Gram represented a sense of security and safety for all of us. She has been with us all our lives. Not just the literal security of a home, a meal, clothing or help when we needed it, but also a symbolic security of a safer place, a safer time.

So, what’s in a name? I can’t help but wonder if this Jennie Lozupone, this Mrs. Galeano, this Aunt Jennie, this Mama, this Gram had any idea she would be so blessed in her life. That she would leave such a wonderful legacy – four children thirteen grandchildren, 37 great-grandchildren with two more on the way and seven great-great grandchildren.

The last few years she had forgotten most of our names although she still delighted in our company, especially the young children. She seemed to become more of a child herself. The last time I saw her was last November. She let me feed her her supper and carried on a long conversation with me – in Italian. As she finished her meal I struggled with my Latin and Spanish to ask her if she was done eating. “Fini?” I asked. She looked me in the eye, always the teacher, and answered, “Finito.”

Jennie Lozupone Galeano, 1992

 

Appendix

My grandmother and her family lived in Gioia dei Colle, Italy, which is a small village just west of Bari. Gioia dei Colle means Joy of the Hill – if there could be a more perfect name for a town I haven’t heard it.

I’ve listed Gram’s birth year as 1899, which would have made her 95 when she died. After her death, we discovered a document that indicated she was actually born in 1897.

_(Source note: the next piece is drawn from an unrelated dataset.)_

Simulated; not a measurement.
{"title": "Native point defects in Al3Li", "crystal": {"formula": "Al3Li", "structure": "L12", "space group": "Pm-3m (221)", "r²SCAN conventional cell's edges in Å, and its angles": [4.001, 4.001, 4.001, 90.0, 90.0, 90.0]}, "method": "Plane-wave PAW DFT in our DFT code, in a periodic cell of 108 sites, at the perfect crystal's lattice at 0 K, with no spin–orbit coupling or zero-point energy. The learned potential PET-MAD proposed the starting structures, and gives none of the values. Structures and vibrations are r²SCAN's, without spin, with 0.25 eV of Gaussian smearing and k-points about 0.26 Å⁻¹ apart. Energies are single points on an interpolated mesh that is three times as fine, extrapolated from 0.15 eV of smearing to none, each with a search for lower electronic and magnetic states at 0.37 Å⁻¹. PBEsol and RPBE take those structures, scaled to their own volumes of the crystal. The smooth cutoff's middle is 360 eV in r²SCAN and 360 eV in the others. Each energy is corrected to zero pressure, by r²SCAN's stress and bulk modulus.", "lab_check": "This method missed its lab check. The main method differed from the measured values of 12 energies of vacancies' formation and migration by 13% on average; 5 elements' activation energies of self-diffusion by 3% on average; 5 elements' diffusion coefficients at high temperatures by a factor of 6.9 on average (all too low); 7 tracers' activation energies in compounds by 25% on average (5 too high); and 4 tracers' diffusion coefficients in compounds by a factor of 110 on average (all too low). Those are in Al, Co, Cu, Mo, MoSi2, Ni2Si, Ni3Al, NiAl, TiAl and W, and we found no firm value for Ru, Rh or Ir. Only the compounds' tracers were outside our limits. Compounds were taken as exactly stoichiometric, though a slight excess of one element can move their energies by more than these misses.", "our_tests": "In r²SCAN, in five or six crystals of high symmetry, cells of over twice the size moved 24 single defects' formation energies by 2% on average (0.13 eV at most), and 10 vacancies' barriers by 2% (0.08 eV). One of those cells' 9 searches for an interstitial missed its lowest form, by 0.2 eV. Denser k-points moved such energies by under 1% on average, and prefactors by up to threefold. A second search, on another potential, repeated 20 of 20 defects' barriers, and VASP's single points differed on 13 by under 1% on average (0.04 eV at most). But across all our crystals, a further search from another seed, which also allowed wider forms, found a form or route over 0.03 eV lower, or a new direction, for 30 of 700 bulk defects (4%). Those were redone, or say so.", "about": "Defects are dilute and in equilibrium, which a real film may be far from at 400 °C or less. All methods take their entropies from r²SCAN's classical harmonic vibrations, with any under 1.0 THz raised to that, and with an even thermal expansion to first order. Electrons' and spins' entropies are left out. A compound's formation energies are effective ones: the slope of the Arrhenius plot of a defect's number at 300 °C, at a fixed composition, which is about zero for the defect that holds an excess. An excess of either element is held in solution, though a real crystal may shed it as another phase. A defect's forms all take its lowest one's entropy. Lengths are in Å, volumes in Å³, charges in e and moments in μB. Bader charges are rough, and are left out where the program found their basins unstable.", "search": "Each unlike site's vacancy or antisite was shaken, and an extra atom was tried in the holes and as dumbbells. DFT relaxed the lowest few of each. A compound's vacancy may fall lower by taking in an atom of the other element, which isn't sought here.", "supercell": [[12.0029, 0.0, 0.0], [0.0, 12.0029, 0.0], [0.0, 0.0, 12.0029]], "perfect crystal, in r²SCAN": {"Li": {"mean Bader charge": 0.85, "mean Bader volume": 3.3}, "Al": {"mean Bader charge": -0.28, "mean Bader volume": 20.2}}, "sets of far-apart defects that keep the composition, eV": {"the vacancies of one formula unit": {"r²SCAN": 3.39, "PBEsol": 3.58, "RPBE": 3.16}, "one antisite of each kind": {"r²SCAN":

The number of great-grandchildren and great-great grandchildren has mushroomed since 1995 to a point where I can no longer keep up.

My Father

 

My father, had he lived, would have been ninety-four years old on September 15. He died of a mix of what I think of as modern ailments – diabetes, high blood pressure, and a persistent melanoma that began on his leg and eventually traveled to his brain. He passed in February, 2002, a few months shy of his 84th birthday, and shortly before publication of my first book, Sodom Laurel Album. That he didn’t live to see the book, or hear my lecture on the book at the Library of Congress, is one of the great regrets of my life.

Dad, and my mother too, was a product of the Great Depression and that experience was communicated to me, his oldest child, in the form of suggestions regarding what I should major in in college. I wanted to study history and anthropology and English although at the time I certainly had no idea how one made a living with such esoteric interests. Dad, thinking practically, and with his long memory of difficult times as a teenager, suggested business because I would always be able to get a job.

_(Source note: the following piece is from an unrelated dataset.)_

0.8387, 0.9308, 0.7394], ["O", 0.496, 0.527, 0.9573], ["Ta", 0.1236, 0.1561, 0.6806], ["O", 0.1889, 0.8262, 0.667], ["Ta", 0.1818, 0.6581, 0.6886], ["O", 0.4675, 0.3017, 0.8523], ["O", 0.0887, 0.9669, 0.7746], ["O", 0.0999, 0.2051, 0.7704], ["Ta", 0.2217, 0.8233, 0.8628], ["Ta", 0.1492, 0.1372, 0.9319], ["Ta", 0.5385, 0.1823, 0.8629], ["O", 0.2293, 0.6743, 0.8478], ["Ta", 0.8671, 0.2976, 0.8763], ["O", 0.2439, 0.0565, 0.9083], ["Ho", 0.3437, 0.0265, 0.6959], ["O", 0.7999, 0.7232, 0.7807], ["O", 0.0367, 0.4558, 0.8783], ["O", 0.1676, 0.2791, 0.9581], ["O", 0.6635, 0.3799, 0.7692], ["O", 0.675, 0.8011, 0.9604], ["O", 0.5648, 0.8868, 0.837], ["O", 0.8394, 0.6395, 0.9595], ["O", 0.5607, 0.6111, 0.719], ["O", 0.3451, 0.9904, 0.774], ["O", 0.191, 0.8497, 0.9582], ["Ho", 0.6471, 0.7535, 0.7557], ["O", 0.4382, 0.243, 0.7283], ["O", 0.693, 0.1582, 0.8485], ["O", 0.3011, 0.1647, 0.6658], ["O", 0.7456, 0.385, 0.8666], ["O", 0.7896, 0.2726, 0.7252], ["O", 0.9853, 0.9834, 0.9041], ["O", 0.1689, 0.3204, 0.6612], ["O", 0.2964, 0.5922, 0.7078], ["O", 0.4917, 0.0119, 0.9572], ["O", 0.7653, 0.5284, 0.7152], ["O", 0.4865, 0.5321, 0.6649], ["Ta", 0.8329, 0.5953, 0.8666], ["Ta", 0.2133, 0.0253, 0.8051], ["O", 0.5322, 0.8337, 0.7219], ["O", 0.6319, 0.8302, 0.6668], ["O", 0.5078, 0.0295, 0.6682], ["O", 0.9058, 0.5964, 0.8258], ["Ta", 0.4874, 0.6719, 0.9377], ["Ho", 0.6022, 0.7558, 0.8666], ["Ho", 0.5577, 0.4226, 0.6974], ["O", 0.5436, 0.518, 0.7882], ["O", 0.0402, 0.565, 0.7188], ["O", 0.8485, 0.1209, 0.8906], ["O", 0.3088, 0.1365, 0.9578], ["Ta", 0.8603, 0.4579, 0.7342], ["O", 0.5268, 0.1314, 0.9018], ["O", 0.3983, 0.587, 0.9018], ["O", 0.052, 0.5337, 0.6616], ["Ta", 0.3274, 0.9804, 0.9339], ["O", 0.3466, 0.6987, 0.6606], ["O", 0.8123, 0.1242, 0.9614], ["O", 0.9184, 0.5553, 0.7726], ["O", 0.8128, 0.3055, 0.916], ["O", 0.0463, 0.4138, 0.7986], ["O", 0.6762, 0.3452, 0.961]]}, "definitions": "The barrier for holes is the channel's valence edge less the insulator's, and that for electrons is the insulator's conduction edge less the channel's. By our own rule, the glass's valence edge passes over one filled level for every 20 anions, which in oxides usually puts it 0.2 to 0.7 eV under the highest, and with nitrogen can put it further. Its conduction edge passes over up to as many empty levels that are spread over fewer than ten atoms.", "run_times": ["r²SCAN and HSE06 on the channel's crystal in our DFT code (4 atoms): 11 s on 16 vCPUs (Intel Xeon).", "melt, quench and vibrations of the glass with PET-MAD, 6 runs (96 atoms): 1,197 to 1,975 s each on 4 vCPUs (AMD EPYC).", "r²SCAN relaxation of the glass in our DFT code, 6 runs (96 atoms): 202 to 640 s each on 16 vCPUs (AMD EPYC, Intel Xeon).", "levels of the glass in our DFT code, once with HSE06 and twice with dielectric-dependent PBE0, 6 runs (96 atoms): 179 to 404 s each on 16 vCPUs (AMD EPYC, Intel Xeon).", "melt and quench of the insulator on the channel with PET-MAD, 10 runs (273 atoms): 1,028 to 1,624 s each on 16 vCPUs (AMD EPYC).", "r²SCAN relaxation of the stack in our DFT code, 10 runs (363 atoms): 304 to 874 s each on 16 vCPUs (AMD EPYC, Intel Xeon)."]}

I got my degree in Personnel Management, but business didn’t stick with me. I spent more than a few years searching for the right fit, eventually coming back to my first love of writing and, a later learned-love, photography. My decision to pursue my art was difficult for both of my parents to understand or accept. Why would I not use my degree? Why would I choose a profession with such insecurity attached to it? Why would I pick something I knew so little about? My father, while mystified, also told me he would be proud of anything I did as long as I was productive. 

Some years later, after some success, when it seemed my decision had been the right one, my father revisited the decision that sent me to business school. We were at an exhibit of my work in Charlotte and he was talking with a friend who was filming the conversation for posterity. He explained his insistence that I take business, my pleas to study the humanities, and my ultimate stubbornness about following my own path. At that point in the conversation, he looked around the gallery and said, “But this is really nice work.”

That sentence was perhaps my father’s most important gift to me. In those few short words, he gave me acceptance and understanding while  showing me his own ability to change and be flexible. But most importantly, he gave me an important message about parenting, about accepting our children for who they are, not who we want them to be.